Earlier this month, the Bank of England did something never before seen in its 322-year history. It cut its key interest rate to just 0.25%.
A few years ago, this might have been remarkable. It means banks in the UK can borrow money from the central bank for next to nothing, Business Insider reported.
But in 2016, a "historic low" for interest rates is a superlative repeated so often that it doesn't get much notice anymore.
In fact, if the UK's central bank cuts its benchmark interest rate again—to 0%—it will only be catching up to its major counterparts.
Policymakers in the US, Japan, and Europe have already cut rates to or below 0%, and collectively this means that something is happening that has never before been seen in at least 5,000 years of recorded history. In fact, some central banks are paying other banks to borrow money.
They're doing this to spur economic growth. The problem is it's not clear that it is working while falling rates are creating new risks for investors around the world. And raising them, as the US Federal Reserve is trying to do, will create a whole host of new problems for investors and businesses that have to be weaned off such a unique setup.
A Revolutionary Idea?
The decision to lower interest rates isn't itself a particularly revolutionary idea. Policymakers like the US Federal Reserve raise and lower rates as a way to either slow or stimulate the economy.
The basic premise of a rate cut is that it affects the financial system by resulting in lower rates at banks and other consumer-lending institutions. Lower interest rates make it cheaper and more appealing for people and businesses to borrow. They also incentivize people and companies to lend, or invest money because parking it in the bank is pointless.
So businesses build factories and hire workers for those factories (who in turn go out and spend their new wages), people buy homes that need to be built and paid for—and all of this lifts the economy out of a funk.
In December 2008, Ben Bernanke, then chairman of the Federal Reserve, faced the worst economic downturn since the Great Depression and decided that the best response to the crisis was to adopt the unprecedented 0% Federal Funds rate.
The Federal Reserve said in its historic statement: In particular, the committee anticipates that weak economic conditions are likely to warrant exceptionally low levels of the federal funds rate for some time.
"Some time" turned out to be seven years, as the Fed and current Chair Janet Yellen increased rates off 0% in December 2015. Even with the hike, the Fed rate is higher by just one-quarter of 1% and is likely to remain under 1% for some time.
America Leads the Way
The biggest target for stimulus is everyday people. Get people back in their jobs and they spend money and create wealth and drive the global economy forward.
Most data point to the fact that the average person is, in fact, doing better off than when the great experiment of low rates began.
According to Euromonitor, the global growth rate for both consumer expenditures and disposable income has rebounded from their troughs in 2009 to around 3% for each.
The labor market has responded as well as could be expected. The unemployment rate has fallen under 5%, the number of job openings is near record levels, and wage growth is picking up.

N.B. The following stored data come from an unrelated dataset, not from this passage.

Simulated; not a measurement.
{"formula": "Sr3IrO6", "space_group": "R-3", "property": "magnetic ordering temperature, exchange couplings and magnons", "method": {"name": "r²SCAN fit to collinear orders' energies, with a classical Monte Carlo", "program": "The DFT code and UppASD 6.0.2", "known_error": "On insulators in our tests, it came within a quarter of the measured ordering temperature for 8 of 17, and was mostly too high."}, "notes": ["These values belong to the calculated collinear order, which may well not be the real one, and another order would have others.", "The couplings are from the energies of collinear orders, with the relaxed crystal held. 10 runs were made, in cells of up to 40 atoms. The k-meshes have 27 to 54 points.", "The model leaves out anisotropy, which can hold a collinear order against a small gain.", "The Curie–Weiss temperature is much rougher than an ordering temperature, and can have the wrong sign where couplings compete.", "A coupling's neighbours are the number of such pairs that an atom of its first site has, on average.", "With the same couplings, quantum spins S would have mean-field and Curie–Weiss temperatures (S + 1)/S times as large as these classical ones.", "An element's sites are numbered as they come in the structure.", "The values leave out spin–orbit coupling.", "The remaining notes are on the crystal's structure and ground state.", "With spin–orbit coupling a gap in r²SCAN is usually too narrow, so it needn't be nearer the real one than the gap without.", "The magnetic orders were compared without spin–orbit coupling, which is strong on Ir, and can change which is lowest.", "r²SCAN can choose the wrong magnetic order, or give one to a crystal that really has none."], "caution": "The crystal's structure or ground state is in some doubt; see the notes after the results.", "structure": {"cell": {"a": 9.841, "c": 11.389}, "sites": [["Sr", "18f", 0.0409, 0.27, 0.2039], ["Ir", "3a", 0, 0, 0], ["Ir", "3b", 0, 0, 0.5], ["O", "18f", 0.0261, 0.1724, 0.9014], ["O", "18f", 0.0255, 0.1768, 0.4059]], "relaxed_in": "r²SCAN", "starting_structure": "a calculated one from the Alexandria database"}, "values": {"curie_temperature_K": null, "mean_field_temperature_K": null, "curie_weiss_temperature_K": -95, "model_keeps_the_order": false, "magnon_bandwidth_meV": null, "mean_spins_with_what_they_induce_μB": {"Ir1": 3.0, "Ir2": 3.0}, "chief_couplings": [{"pair": "Ir1–Ir2", "distance_Å": 5.69, "neighbours": 2, "spins": "opposed", "J_meV": -0.45}, {"pair": "Ir1–Ir2", "distance_Å": 5.99, "neighbours": 6, "spins": "opposed", "J_meV": -2.61}, {"pair": "Ir1–Ir1", "distance_Å": 6.83, "neighbours": 6, "spins": "parallel", "J_meV": -1.22}, {"pair": "Ir2–Ir2", "distance_Å": 6.83, "neighbours": 6, "spins": "parallel", "J_meV": -1.4}]}, "ground_state": {"method": "r²SCAN", "program": "dft", "energy_above_hull_meV_per_atom": 38, "magnetic_order": "ferrimagnetic"}, "notes_on_the_results": {"notes": ["They are fitted to E = −Σ J e·e over pairs of unit vectors, so a positive J favours parallel spins. There are 4 couplings, out to 6.8 Å, which take in those of longer bonds. The fit misses the energies by 0.05 meV per spin, where those energies span 17 meV per spin.", "All of one atom's couplings add up to: Ir1 +9.25, Ir2 +8.15 meV. In such a sum each counts as positive where it favours this order. In the model, parallel spins lie 17 meV per spin above this order, with the structure held.", "Cooled in UppASD, the model ends in a spiral or canted state, 1.1 meV per spin below this order. That gain is 19.9% of the cooled state's energy. In that state the Ir1–Ir2 pairs at 5.99 Å that are opposed in this order have a mean cosine of −0.50, and the Ir2–Ir2 pairs at 6.83 Å that are parallel in this order have a mean cosine of −0.50.", "In a classical Monte Carlo (UppASD) the cooled state orders at 23 K, against 42 K in mean field. Since that state isn't the collinear order that was calculated, neither of its temperatures is given as a value.", "The remaining notes are on the crystal's structure and ground state.", "The crystal lies 38 meV per atom above another structure of this formula, one built by analogy with a form of Sr₃WO₆, in space group P1.", "Its opposed Ir moments are equal, as in an antiferromagnet, and it counts as ferrimagnetic only because no symmetry relates their sites.", "Without a U, the gap in r²SCAN of a compound with moments on an open d shell can be several times too narrow."]}, "run_times": {"this_property": ["r²SCAN single point, 2 runs (20 atoms, 54 k-points, spin-polarised): 18 s each on 4 vCPUs (AMD EPYC).", "r²SCAN single point, 8 runs (40 atoms, spin-polarised): from 11 s (3×3×3 k-mesh) to 24 s (36 k-points) on 16 vCPUs (AMD EPYC), summing to 2.4 min.", "UppASD, classical Heisenberg Monte Carlo temperature scan with the model's ground state (2 spins and 14 couplings per cell, supercells of some thousands of spins): 22 s on 16 vCPUs (Intel Xeon).", "Together these used 46 vCPU-minutes."]}}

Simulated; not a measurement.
{"formula": "Mg4SnSi", "space_group": "R-3m", "property": "dielectric response", "method": {"name": "r²SCAN perturbation theory, at 0 K", "program": "dft", "known_error": "In our tests against measurements, in r²SCAN, electronic permittivities of main-group and closed-shell compounds were typically 4% too high (65 crystals), and static ones from 20 to 40 were 16% off (20, mostly measured at room temperature)."}, "notes": ["The indices and the reflectance, at normal incidence, hold well below the gap and above the vibrations, and the polarisability is by Clausius and Mossotti's relation. A single permittivity is a mean over directions, and the single index and the reflectance follow from the mean electronic permittivity. The principal indices are listed lowest first, and the birefringence is their spread.", "Tensors have x along a and y in the plane of a and b, and a Born tensor is that of the atom at its site's listed position, with a row for each direction of the field. An element's sites are numbered in the structure's order.", "The listed frequencies are harmonic, at Γ and transverse, with each degenerate set given once. Stability away from Γ wasn't calculated.", "The remaining notes are on the crystal's structure and ground state.", "With spin–orbit coupling a gap in r²SCAN is usually too narrow, so it needn't be nearer the real one than the gap without."], "caution": "Some of these results are doubtful; see the notes after them.", "values": {"static_permittivity": 21.3, "electronic_permittivity": 14.0, "ionic_permittivity": 7.27, "refractive_index": 3.74, "principal_refractive_indices": [3.739, 3.739, 3.754], "birefringence": 0.014, "reflectance_below_the_gap": 0.335, "electronic_polarisability_Å3_per_formula_unit": 27.3, "static_permittivity_tensor": [[21.5, 0, 0], [0, 21.5, 0], [0, 0, 20.8]], "electronic_permittivity_tensor": [[14.0, 0, 0], [0, 14.0, 0], [0, 0, 14.1]], "born_charges_e": [{"site": "Mg1", "mean": 1.89, "tensor": [[1.9, 0, 0], [0, 1.9, 0], [0, 0, 1.89]]}, {"site": "Mg2", "mean": 1.76, "tensor": [[1.75, 0, 0], [0, 1.75, 0], [0, 0, 1.78]]}, {"site": "Sn", "mean": -3.5, "tensor": [[-3.45, 0, 0], [0, -3.45, 0], [0, 0, -3.61]]}, {"site": "Si", "mean": -3.81, "tensor": [[-3.85, 0, 0], [0, -3.85, 0], [0, 0, -3.73]]}], "infrared_active_frequencies_cm-1": [86, 167, 208, 226, 245, 282], "permittivity_that_each_adds": [0.09, 0.42, 0.61, 2.55, 2.38, 1.22], "other_optical_frequencies_cm-1": [212, 243, 244, 275], "highest_polar_longitudinal_frequency_cm-1": 321}, "structure": {"cell": {"a": 4.636, "c": 22.674}, "sites": [["Mg", "6c", 0, 0, 0.1283], ["Mg", "6c", 0, 0, 0.3788], ["Sn", "3a", 0, 0, 0], ["Si", "3b", 0, 0, 0.5]], "relaxed_in": "r²SCAN", "starting_structure": "a calculated one from the Materials Project"}, "ground_state": {"method": "r²SCAN", "program": "dft", "energy_above_hull_meV_per_atom": 20, "magnetic_order": "none"}, "notes_on_the_results": {"notes": ["The k-mesh may be coarse for the vibrations. It wasn't refined further, since a small error in their forces would change the static permittivity by under 4%.", "The least direct gap is only 0.98 eV in r²SCAN, whose gaps are usually too narrow, so the electronic permittivity and the figures that grow with it may be too large. In our tests r²SCAN's ε∞ was 7% above measurement in GaAs, but 29% in Cu₂O, whose band edge has d states.", "Of the 7.27 that the ions add to the mean permittivity, 2.55 comes from the vibration at 226 cm⁻¹ (kinetic energy 74% Mg and 22% Sn), 2.38 from that at 245 cm⁻¹ (58% Si and 41% Mg) and 1.22 from that at 282 cm⁻¹ (73% Si and 27% Mg). The lowest vibration that adds 0.1 or more is at 167 cm⁻¹ (44% Mg, 42% Sn and 14% Si), and adds 0.42. The polar vibrations' mean frequency, weighted by what each adds and taken over inverse squares, is 232 cm⁻¹. That leaves out those under 167 cm⁻¹, which together add only 0.09.", "The lowest optical vibration's kinetic energy is 45% Mg, 29% Sn and 26% Si, and the highest one's 73% Si and 27% Mg.", "Spin–orbit coupling more than halves the gap in r²SCAN, so these values, which leave it out, may be far off.", "With so narrow a gap the electronic permittivity can be far off.", "The structure's symmetry forbids piezoelectricity.", "The remaining notes are on the crystal's structure and ground state.", "In r²SCAN, a gap as narrow as this crystal's is often half the real one, or less."]}, "run_times": {"this_property": ["r²SCAN DFPT Γ-point phonons, permittivity and Born charges with their ground state (6 atoms, 196 k-points, 11×11×11 k-mesh for the density and further k-points of its own for the field's response): 95 s on 16 vCPUs (Intel Xeon)."]}}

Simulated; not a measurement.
{"formula": "Hg3UF6", "space_group": "P-31m", "property": "orbital make-up of the electronic states", "method": {"name": "r²SCAN+rVV10, with Löwdin's projections of the states", "program": "our DFT code", "known_error": "In our tests on 61 crystals, our DFT code and VASP agreed within 0.05 eV on a centre and 1 point on a share nine times in ten, but another choice of orbitals often changes a share by 10 to 60% of itself, and typically moves a centre by 0.1 eV, or by 0.3 for an early metal's d and 0.7 for a metal's p."}, "notes": ["Our DFT code projects the states on free atoms' orbitals, made orthogonal by Löwdin's method, and our own script averages over energy, so counts and shares are approximate.", "A shell's centre is the mean energy of the middle 80% of its filled states, over all its element's atoms, and its marks are the means around their 10% and 90% points. Its count includes its share of the bonds, so a formally empty shell has one too.", "What a shell has below the lowest energy that is counted, as in the 2s bands of N, O and F, is left out, so its count can be short.", "Energies are from the Fermi level, and states are counted down to −12 eV, or −17 for Hg 5d. A shell may have gaps between its marks, so its centre is a mean and needn't be a level. Weight in a distant band can pull a mark far out, and the centre too.", "In reality the 5f states of U are much changed by spin–orbit coupling and by correlation, which are left out, so their figures are only a rough guide.", "Densities of states are of both spins, and are converged to about 5%, except beside narrow peaks and in dips. Those at the Fermi level are averaged over about 0.1 eV, so beside a steep edge they take in its tail.", "The d shell of U is wide enough to take in part of the neighbours' states, so its weight in the filled states and at the Fermi level can be too high.", "These states are calculated without spin–orbit coupling, which would split Hg 5d.", "The remaining notes are on the crystal's structure and ground state.", "A partly filled 5f shell has several states in r²SCAN, and a calculation can end in one that is up to 0.1 eV per atom above the lowest, with another gap and another ranking of the magnetic orders. In our tests against measurement, r²SCAN bound uranium's fluorides and chlorides too strongly, by 0.06 to 0.24 eV per atom, and most at its highest valences.", "The ground state's moments on uranium are the spins alone, without the orbital moments that spin–orbit coupling brings. The real moments on uranium, and their order, may be quite different, or they may vanish.", "r²SCAN+rVV10 can give a metal moments that are too large, or that the real one lacks, and can choose the wrong order."], "caution": "Some of these results are doubtful; see the notes after them.", "values": {"filled_shells": {"Hg 5d": {"electrons_per_atom": 10.0, "centre_eV": -7.09, "lower_mark_eV": -8.4, "upper_mark_eV": -6.0}, "U 6d": {"electrons_per_atom": 1.3, "centre_eV": -6.08, "lower_mark_eV": -6.9, "upper_mark_eV": -5.1}, "U 5f": {"electrons_per_atom": 2.5, "centre_eV": -3.29, "lower_mark_eV": -5.7, "upper_mark_eV": -0.8}, "F 2p": {"electrons_per_atom": 5.4, "centre_eV": -5.08, "lower_mark_eV": -6.5, "upper_mark_eV": -4.0}}, "states_at_the_fermi_level_per_eV_per_atom": 0.083, "mean_states_per_eV_per_atom_in_ranges_from_the_fermi_level": {"−1.5 to 0 eV": 0.14, "−0.3 to 0 eV": 0.085, "0 to 0.3 eV": 0.085, "0 to 1.5 eV": 0.49}, "shares_at_the_fermi_level_percent": {"Hg 5d": 4, "U 5f": 3, "F 2p": 2, "U 6d": 1, "the rest": 90}, "states_at_the_fermi_level_per_eV_per_atom_of_its_element": {"Hg 5d": 0.011, "U 6d": 0.008, "U 5f": 0.021, "F 2p": 0.003}}, "structure": {"cell": {"a": 5.052, "c": 7.679}, "sites": [["Hg", "1a", 0, 0, 0], ["Hg", "2c", "1/3", "2/3", 0], ["U", "1b", 0, 0, 0.5], ["F", "6k", 0.3273, 0, 0.3354]], "relaxed_in": "r²SCAN+rVV10", "starting_structure": "a calculated one, made by putting other elements into a structure from the Materials Project or the Crystallography Open Database and relaxing it with the learned potential PET-OMat"}, "ground_state": {"method": "r²SCAN+rVV10", "program": "our DFT code", "energy_above_hull_meV_per_atom": 0, "magnetic_order": "ferromagnetic", "kind_of_order_is_decided_in_this_method": false}, "notes_on_the_results": {"notes": ["Within 1.5 eV of the Fermi level the density of states, per eV and atom and averaged over about 0.1 eV, is highest (2.90) at +1.35 eV. It stays above half of that from +1.27 to +1.48 eV. Within 1.5 eV of the Fermi level it is lowest (0.072) at +0.55 eV.", "The rest of the states lies in shells that aren't named, such as most elements' outer s, or in no orbital, as between the atoms. At the Fermi level it is so large that the named shells are a poor description. Most metals' empty p shells aren't projected on, so their neighbours' counts and shares take in part of that weight.", "The remaining notes are on the crystal's structure and ground state.", "The magnetic order is undecided, since the lowest states are too close to rank with confidence.", "r²SCAN puts the filled 5f levels of uranium too high and the empty ones too low, which can close a gap, and then makes its magnetic order unreliable. Such salts are usually insulators, so the real crystal may well have a gap."]}, "run_times": {"this_property": ["Our DFT code, r²SCAN+rVV10 single point with density of states (10 atoms, 320 k-points, 2,025-point k-mesh for the density of states, spin-polarised): 54 s on 16 vCPUs (Intel Xeon)."]}}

For many consumers the low interest rates have been a boon. Consumption by Americans has been one of the strongest economic stories of all, and has returned to prerecession levels. In these respects, the low interest rates have done exactly what they were designed to do.
However, the picture is not as rosy for many economies outside of the US.
Eurozone unemployment has stayed well above its pre-crisis low, and in Japan, the nominal GDP is just now returning to its average from before the crisis.
And although profits of companies in the US, Japan, Germany, and the UK initially rose to post-crisis highs—many businesses are still not investing in large, long-term projects. Investment by US companies is now declining on a year-over-year basis—which is a clue that executives are worried about the future.